Although I'm not too familiar with the original operetta, it seems the biggest survivor from it is Lehár's music, which contains many a fine and vaguely familiar tune. The plot has been given a makeover by frequent Lubitsch screenwriters Ernest Vajda and Samson Raphaelson, that is very typical Vajda/Raphaelson material, a frothy comedy of errors that seems to take place in a land where adultery has the status of a national sport. There seems to have been a bit of simplification and truncation to make way for the musical numbers however. For example, we get the lengthy "Tonight Will Teach Me to Forget" and surrounding business telling us MacDonald is besotted with Chevalier, but their only scene together before that is not substantial enough to suggest such a spark has been struck. The English lyrics were written by the great Lorenz Hart, so it's a pity Jeanette MacDonald's voice is at its most indecipherably operatic.

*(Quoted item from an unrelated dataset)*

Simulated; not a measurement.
{"formula": "SrLaInO4", "space_group": "Pca2_1", "property": "electronic permittivity and Born charges", "method": {"name": "HSE06 perturbation theory, with the ions held, on the structure from r²SCAN", "program": "dft", "known_error": "In our tests of HSE06 on 19 crystals without moments, the electronic permittivity was typically 2% from the measured one, and at worst 35% too low."}, "notes": ["The indices and the reflectance, at normal incidence, hold well below the gap and above the vibrations, and the polarisability is by Clausius and Mossotti's relation. A single permittivity is a mean over directions, and the single index and the reflectance follow from the mean electronic permittivity. The principal indices are listed lowest first, and the birefringence is their spread.", "Tensors have x along a and y in the plane of a and b, and a Born tensor is that of the atom at its site's listed position, with a row for each direction of the field. An element's sites are numbered in the structure's order.", "The structure's stability wasn't tested in HSE06.", "The remaining notes are on the crystal's structure and ground state.", "The gap in r²SCAN is typically 20 to 30% too narrow, by our tests."], "values": {"electronic_permittivity": 3.82, "refractive_index": 1.95, "principal_refractive_indices": [1.952, 1.954, 1.956], "birefringence": 0.004, "reflectance_below_the_gap": 0.104, "electronic_polarisability_Å3_per_formula_unit": 12.6, "electronic_permittivity_tensor": [[3.83, 0, 0], [0, 3.82, 0], [0, 0, 3.81]], "born_charges_e": [{"site": "Sr", "mean": 2.45, "tensor": [[2.58, 0.03, 0], [0.11, 2.38, 0.01], [0.1, -0.04, 2.4]]}, {"site": "La", "mean": 3.99, "tensor": [[4.18, 0.15, -0.16], [0.01, 3.9, 0.23], [0, 0.22, 3.9]]}, {"site": "In", "mean": 3.3, "tensor": [[3.13, 0.12, -0.12], [0.13, 3.39, -0.03], [0.07, -0.08, 3.39]]}, {"site": "O1", "mean": -2.38, "tensor": [[-2.15, -0.19, 0.3], [-0.15, -2.38, -0.19], [0.29, -0.19, -2.6]]}, {"site": "O2", "mean": -2.43, "tensor": [[-2.01, 0.33, 0.12], [0.33, -2.77, 0.18], [0.18, 0.12, -2.52]]}, {"site": "O3", "mean": -2.38, "tensor": [[-2.54, 0.07, -0.02], [0.09, -2.65, -0.19], [-0.01, -0.19, -1.94]]}, {"site": "O4", "mean": -2.56, "tensor": [[-3.18, 0.22, 0.34], [0.26, -1.87, 0.19], [0.25, 0.18, -2.62]]}]}, "structure": {"cell": {"a": 12.557, "b": 5.945, "c": 5.86}, "sites": [["Sr", "4a", 0.1477, 0.2067, 0], ["La", "4a", 0.146, 0.6932, 0.4808], ["In", "4a", 0.0005, 0.2461, 0.4895], ["O", "4a", 0.0281, 0.46, 0.7804], ["O", "4a", 0.0324, 0.9511, 0.69], ["O", "4a", 0.1696, 0.3008, 0.4138], ["O", "4a", 0.1744, 0.7756, 0.0823]], "relaxed_in": "r²SCAN", "starting_structure": "a calculated one from the Materials Project"}, "ground_state": {"method": "r²SCAN", "program": "dft", "energy_above_hull_meV_per_atom": 35, "magnetic_order": "none"}, "run_times": {"this_property": ["HSE06 single point (28 atoms, 8 k-points): 34 s on 16 vCPUs (Intel Xeon).", "HSE06 DFPT permittivity and Born charges with their ground state (28 atoms, 8 k-points, further k-points of its own for the field's response): 3.8 min on 16 vCPUs (Intel Xeon).", "Together these used 69 vCPU-minutes."]}}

The Merry Widow finds Lubitsch at his most stylised and baroque, with lots of deeply layered shot compositions reminiscent of his old studio-mate Josef "von" Sternberg's work. His musical sensitivity is more pronounced than it was in his earlier musicals, for example a burst of strings timed to a door opening on Jeanette MacDonald, or a line of dancers viewed from above seeming to filter down the screen, probably more than anything a sign of the game being upped by Busby Berkely and the Astaire and Rogers musicals. As usual however Lubitsch's forte is his comedic sensibility. For The Merry Widow a lot of scenes key scenes are stolen by some comic diversion, such as a shocked Edward Everett Horton grabbing at the coffee pot while offscreen MacDonald and Chevalier are realising who each other are. It's funny stuff but it does blunt the romantic angle somewhat. And it's not as if Lubitsch couldn't balance soaring romance with vibrant comedy (see for example the brilliant 1932 piece Trouble in Paradise).

Happily, Maurice Chevalier hasn't lost his touch. There aren't too many songs for him here, but his flair for comedy has not lost its edge. He is simply superb in the scene where he induces MacDonald and the king to pretend that the three of them are having some jolly conversation. MacDonald too is acting well, although I do just wish her vocals were a little clearer. As usual there is a fine crop of characters here. George Barbier is the best of the bunch, very much getting into the spirit of things in what is one of his most prominent parts. On the other hand Sterling Holloway is underused and the normally-excellent Edward Everett Horton doesn't seem quite his usual self.

All in all, The Merry Widow is a pretty-looking but rather disappointing affair. It doesn't really recapture the old magic of The Love Parade or The Smiling Lieutenant. Nor does it, I suspect, do much justice to Franz Lehár. By now the movie musical had moved on and far better stuff was being done elsewhere. MGM knew how to make a finely crafted production (well-deserved honourable mention for Cedric Gibbons and Frank Hope's gorgeous art direction), but this one just doesn't have enough heart and soul behind it.